Mortality

by Rick Johansen

If this year doesn’t have any effect on your current lifestyle and your priorities, then nothing will. 2016, I keep reading, can go and do one. I think it can go and do one, too, but there is a lesson for everyone here. Noel Gallagher sang “You and I, we’re gonna live forever” more in hope and maybe in jest, but do you know what? We aren’t. You can stake a wager that you will live forever by surviving your own death and stepping up to a heaven where our forefathers and mothers are just waiting for us to meet up with them, but don’t bank on it.

The news of the death of George Michael at 53 has come out of the blue. In recent times, we have heard little from or about him, which I suspect he rather would have liked. No lurid Sun and Mail stories, no intrusive paparazzi photographers plaguing his life. All the money in the world, poor George will become the richest man in the graveyard. Tragedy upon tragedy.

I finished full time work more than a decade before my state pension was due because I had long realised that my own personal wealth could not be measured in money alone (which was just as well since I had little of it). The nine to five drudgery, which now drags on until your late sixties and soon beyond, effectively takes away your best years, your middle years and ultimately gives you the remaining days when things start to go wrong.

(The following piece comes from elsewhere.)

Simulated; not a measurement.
{"formula": "V4Mn2Zn3C3", "space_group": "C2/c", "property": "plasma frequency and Fermi velocity", "method": {"name": "r²SCAN", "program": "The DFT code and BoltzTraP2 26.3.1", "known_error": "In our tests on 28 metals, its plasma frequencies missed the measured ones by 13% in the median and were mostly too high, most of all in the magnets Fe and FeSn, at 1.7 and 2.6 times the measured."}, "notes": ["BoltzTraP2 interpolated the bands from 1587 irreducible k-points. The sums over the Fermi surface are at 300 K, without spin–orbit coupling. The plasma frequency is Drude's, unscreened. All electrons are taken to have one mean free path λ, which isn't calculated. Correlations that make electrons heavier are left out.", "These are the figures of the magnetic order that is given, and can change much with that order.", "The remaining notes are on the crystal's structure and ground state.", "r²SCAN can give a metal moments that are too large, or that the real one lacks, and can choose the wrong order."], "caution": "The crystal's structure or ground state is in some doubt; see the notes after the results.", "structure": {"cell": {"a": 8.677, "b": 4.991, "c": 13.304, "beta": 102.59}, "sites": [["V", "8f", 0.1114, 0.0879, 0.0838], ["V", "8f", 0.224, 0.0814, 0.4162], ["Mn", "8f", 0.0528, 0.4175, 0.9128], ["Zn", "4e", 0, 0.9126, 0.25], ["Zn", "8f", 0.1639, 0.4197, 0.2506], ["C", "4c", 0.25, 0.25, 0], ["C", "8f", 0.0845, 0.2466, 0.5001]], "relaxed_in": "r²SCAN", "starting_structure": "a calculated one from the Open Quantum Materials Database"}, "values": {"plasma_frequency_eV": 1.83, "rms_fermi_velocity_1e5_m_per_s": 1.68, "resistivity_times_mean_free_path_1e-16_ohm_m2": 27.3, "lowest_plasma_frequency_eV": 1.59, "highest_plasma_frequency_eV": 1.94, "resistivity_times_mean_free_path_along_best_axis_1e-16_ohm_m2": 24.7, "resistivity_times_mean_free_path_along_worst_axis_1e-16_ohm_m2": 33.9, "spin_polarisation_of_current_percent": 1}, "ground_state": {"method": "r²SCAN", "program": "dft", "energy_above_hull_meV_per_atom": 120, "magnetic_order": "ferromagnetic", "kind_of_order_is_decided_in_this_method": false}, "notes_on_the_results": {"notes": ["The plasma frequency is 1.94 eV along a, 1.93 along b and 1.59 normal to the ab plane, with a root mean square of 1.83.", "The resistivity times λ is 24.7 × 10⁻¹⁶ Ω m² along b, 25.1 along a and 33.9 normal to the ab plane, with a harmonic mean of 27.3.", "The mean plasma frequency is 1.30 eV for the majority spin and 1.28 eV for the minority spin, which add in squares. In these sums the two spins have 0.24 and 0.29 states per eV and atom, with root-mean-square velocities of 1.78 and 1.60 × 10⁵ m/s. With one relaxation time, the current's spin polarisation is 1%, in favour of the majority spin.", "The remaining notes are on the crystal's structure and ground state.", "The magnetic order is undecided, since the lowest states are too close to rank with confidence."]}, "run_times": {"this_property": ["r²SCAN single point with band energies, 11 runs (24 atoms, 300 k-points, spin-polarised): from 96 s (bands at 82 k-points) to 4.2 min (bands at 320 k-points) on 16 vCPUs (Intel Xeon), summing to 34 min.", "BoltzTraP2, band interpolation and Boltzmann transport, 4 runs (24 atoms): from 5 s (23 bands, 82 irreducible k-points) to 14 s (25 bands, 1,587 irreducible k-points) on 4 vCPUs, summing to 30 s.", "Together these used 9.1 vCPU-hours."]}}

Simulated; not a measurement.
{"formula": "Ca2CrF8", "space_group": "P-1", "property": "relaxed structure and formation energy", "method": {"name": "r²SCAN+U (U = 1 eV on Cr)", "program": "our DFT code", "known_error": "On oxides and halides with a U in our tests, it missed measured formation enthalpies by 0.03 eV per atom and volumes by 1% on average. Its competing phases and elements may have used any of our builds. Put on one zero, their energies agreed within 0.13 meV per atom in nine of ten, but about one magnetic run in fifty ended in another state."}, "notes": ["A learned potential took the relaxation's first steps, and DFT finished it. No distortion of lower symmetry was looked for, except any that an order of spins or orbitals brings, so the crystal may be unstable against one.", "The hull is built from a list of measured and predicted phases of these elements, in the same method. Most of those were relaxed by a learned potential and then loosely by DFT, which in a few left the potential's cell as it was.", "The energies of the metals with a U, and of O₂, F₂ and Cl₂, each have a shift that is fitted to measured formation enthalpies.", "In our tests on fluorides of Cr and Co, the method favoured the metal's higher valence by about 0.2 eV per metal atom, which bears on the energy above the hull.", "A label such as F1 counts that element's sites, in the structure's order.", "The crystal's structure is within 0.1 Å of space group C2/m.", "The formation energy is relative to fcc Ca, Cr's fitted energy and F₂'s fitted energy.", "Our list of phases has no other structure of this formula, so none was compared.", "In our tests on five chlorides and bromides, the gap in r²SCAN with a U was up to 1.5 eV too narrow. We have tested no fluoride, whose gap may be several eV too narrow.", "r²SCAN+U can choose the wrong magnetic order, or give one to a crystal that really has none.", "With a U, an order of the d orbitals can distort a crystal far more than it really does."], "caution": "Some of these results are doubtful; see the notes after them.", "values": {"formation_energy_eV_per_atom": -3.542, "energy_above_hull_meV_per_atom": 0, "band_gap_eV": 1.15, "gap_is_direct": false, "least_direct_gap_eV": 1.17, "density_g_per_cm3": 3.31, "volume_Å3_per_atom": 12.96, "magnetic_order": "ferromagnetic", "kind_of_order_is_decided_in_this_method": false, "net_moment_μB_per_formula_unit": 2.0, "dimensions_of_bonding": 3, "is_polar": false, "nearest_neighbours_Å": {"Cr–F": 1.77, "Ca–F": 2.23}, "neighbours": {"Ca": "8 F at 2.23 to 2.56 Å [CaF₈ triangular dodecahedron]", "Cr": "6 F (2 at 1.77, 2 at 1.83 and 2 at 1.88 Å) [CrF₆ octahedron, angles 87 to 93°]", "F1": "3 Ca (1 at 2.23, 1 at 2.31 and 1 at 2.33 Å)", "F2": "1 Cr at 1.77 Å and 1 Ca at 2.35 Å", "F3": "1 Cr at 1.83 Å and 2 Ca at 2.38 and 2.56 Å", "F4": "1 Cr at 1.88 Å and 2 Ca at 2.33 and 2.46 Å"}, "shortest_distances_of_other_pairs_Å": {"Ca–Cr": 3.51, "Ca–Ca": 3.58}, "lowest_mixture_of_other_formulas": [{"formula": "CaCrF6", "space_group": "R-3", "share_of_atoms": 0.727, "formation_energy_eV_per_atom": -3.27}, {"formula": "CaF2", "space_group": "Fm-3m", "share_of_atoms": 0.273, "formation_energy_eV_per_atom": -4.259, "structure_is_from": "the Materials Project"}], "energy_above_that_mixture_meV_per_atom": -2}, "structure": {"cell": {"a": 4.484, "b": 5.907, "c": 5.937, "alpha": 74.55, "beta": 74.68, "gamma": 73.93}, "sites": [["Ca", "2i", 0.3591, 0.336, 0.3458], ["Cr", "1a", 0, 0, 0], ["F", "2i", 0.1909, 0.5879, 0.5977], ["F", "2i", 0.2347, 0.1214, 0.1144], ["F", "2i", 0.257, 0.6982, 0.0554], ["F", "2i", 0.2585, 0.0472, 0.6924]], "relaxed_in": "r²SCAN+U (U = 1 eV on Cr)", "before_relaxation": {"source": "a guess, made by putting other elements into another crystal's structure, and relaxing or resizing it with learned potentials", "space_group": "C2/m", "cell": {"a": 9.461, "b": 7.181, "c": 4.476, "beta": 109.94}, "sites": [["Ca", "4i", 0.3402, 0, 0.6389], ["Cr", "2a", 0, 0, 0], ["F", "4i", 0.1193, 0, 0.7693], ["F", "4i", 0.4062, 0, 0.1893], ["F", "8j", 0.1261, 0.1788, 0.2615]]}}, "repeats": [{"of": "relaxation and ground state", "report": ["VASP relaxed Ca₂CrF₈ again in r²SCAN+U, from our DFT code's structure and magnetic order, with VASP's own PAW files. Our DFT code's values are in brackets.", "It has space group P-1 (within 0.1 Å of space group C2/m), with a = 4.483 Å (4.484 Å), b = 5.904 Å (5.907 Å), c = 5.935 Å (5.937 Å), α = 74.56° (74.55°), β = 74.70° (74.68°), γ = 73.95° (73.93°), and no atom shifted by more than 0.003 Å within the cell.", "Formation energy: −3.544 eV per atom (−3.542).", "Volume: 12.95 Å³ per atom (12.96).", "Gap: 1.29 eV (1.15).", "Net moment: 2.00 μB per formula unit (2.00).", "Largest site moment: 1.61 μB (1.61).", "VASP's U acts within its atomic spheres, on other orbitals than our DFT code's, so the codes differ more than they would without a U. VASP's fitted energies for Cr and F were matched to our DFT code's results, so the formation energies agree partly by construction.", "The repeat ended in the magnetic order that it was started in.", "VASP can't search for the lowest filling of the d orbitals, so it was started from the one that our DFT code found, and kept that. Started from free atoms instead, it finds the same filling."], "run_times": {"this_calculation": ["The learned potential PET-OMat, finite-difference Hessian to precondition DFT's relaxation (11 atoms): 9 s on 4 vCPUs (AMD EPYC)."]}}], "notes_on_the_results": {"notes": ["The crystal's relaxation began in space group C2/m with 11 atoms in the primitive cell, and didn't keep that symmetry.", "Through its 8 F, Ca shares edges with 4 Ca and 1 Cr, and corners with 2 Ca and 3 Cr. Through its 6 F, Cr shares edges with 2 Ca, and corners with 6 Ca.", "The magnetic order is undecided, since the lowest states are too close to rank with confidence.", "Occupations of the d shells' natural orbitals, out of 1 for each spin, with U = 1 eV on Cr: Cr, majority 0.97, 0.96, 0.36, 0.30, 0.29 and minority 0.30, 0.26, 0.20, 0.15, 0.13.", "The electrons with a U may settle in several states, and this is the lowest that a search found in this cell. The orbitals with a U have less symmetry than the starting structure, and the atoms were free to follow.", "The band gap is indirect, from a point near k = (0.2, 0.06, 0.42) to the zone-boundary point k = (0.5, 0, 0.5). Both edges of the gap belong to the majority spin. The least direct gap within one spin lies at a point near k = (0.25, −0.04, 0.48). Here k is in the reciprocal axes of the conventional cell."]}, "run_times": {"relaxation_and_ground_state": ["The learned potential PET-OMat, first guess at the structure, which DFT may not use (11 atoms): 11 s on 4 vCPUs (AMD EPYC).", "Our DFT code, r²SCAN+U single point, 14 runs (11 atoms): from 10 s (72 k-points, light settings) to 30 s (72 k-points, spin-polarised) on 4 vCPUs (AMD EPYC), summing to 4.1 min.", "Our DFT code, r²SCAN+U single point, 9 runs (spin-polarised): from 10 s (22 atoms, 40 k-points, light settings) to 34 s (22 atoms, 140 k-points) on 16 vCPUs (AMD EPYC), summing to 2.2 min.", "Our DFT code, r²SCAN+U search for the lowest filling of the orbitals, 3 runs (11 atoms, spin-polarised, light settings): from 13 s (18 k-points) to 2.6 min (24 k-points) on 4 vCPUs (AMD EPYC), summing to 3.7 min.", "Our DFT code, r²SCAN+U relaxation, 5 runs (11 atoms, spin-polarised): from 14 s (72 k-points, 4 steps) to 40 s (147 k-points, 11 steps) on 16 vCPUs (AMD EPYC), summing to 2.4 min.", "Our DFT code, r²SCAN+U single point with band energies, 2 runs (11 atoms, 280 k-points, spin-polarised): 20 s (bands at 52 k-points) and 23 s (bands at 241 k-points) on 16 vCPUs (AMD EPYC).", "Together these used 2.0 vCPU-hours."]}}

Pushing back the retirement age has been very easy for the government. I don’t recall being asked about it, but the last Tory government, in which some Lib Dems had jobs (and never forget that when the next election comes along), nodded through far-reaching changes that will steal many thousands of pounds from everyone who isn’t already old. We are living longer, you see, so we must all work longer, right? It looks like it, but not all of us.

I have seen the world as it is and how it will be and what happens in old age isn’t always nice. What happens in relative old age can happen not many years after you finish work. Infirmity is almost a given. Because many people are living longer has meant an epidemic in dementia. There are numerous other illnesses and conditions that turn up along the way and having a big wedge of cash when you retire at 70 won’t stop you getting them.

George Michael dead at 53. How old are you? Do you have guarantees you will outlive him? Do you think the Thatcherite dream of accumulating wealth at the expense of everything else is really worth it?

There is no need to live day to day, living the dream just in case something crap happens, but a life beyond chasing that weekend’s overtime payment, when you could, should, be doing something else must be borne in mind.

People fly across the world for work, flying business class, staying in the nicest hotels, accumulating relative or actual wealth. Good for them, but I see every day and every night as a day and a night when you are not with the people you really love doing the things you really want to do.

I will never again do a job where I spend more days at work than not.The older I get, the more I wonder why anyone would.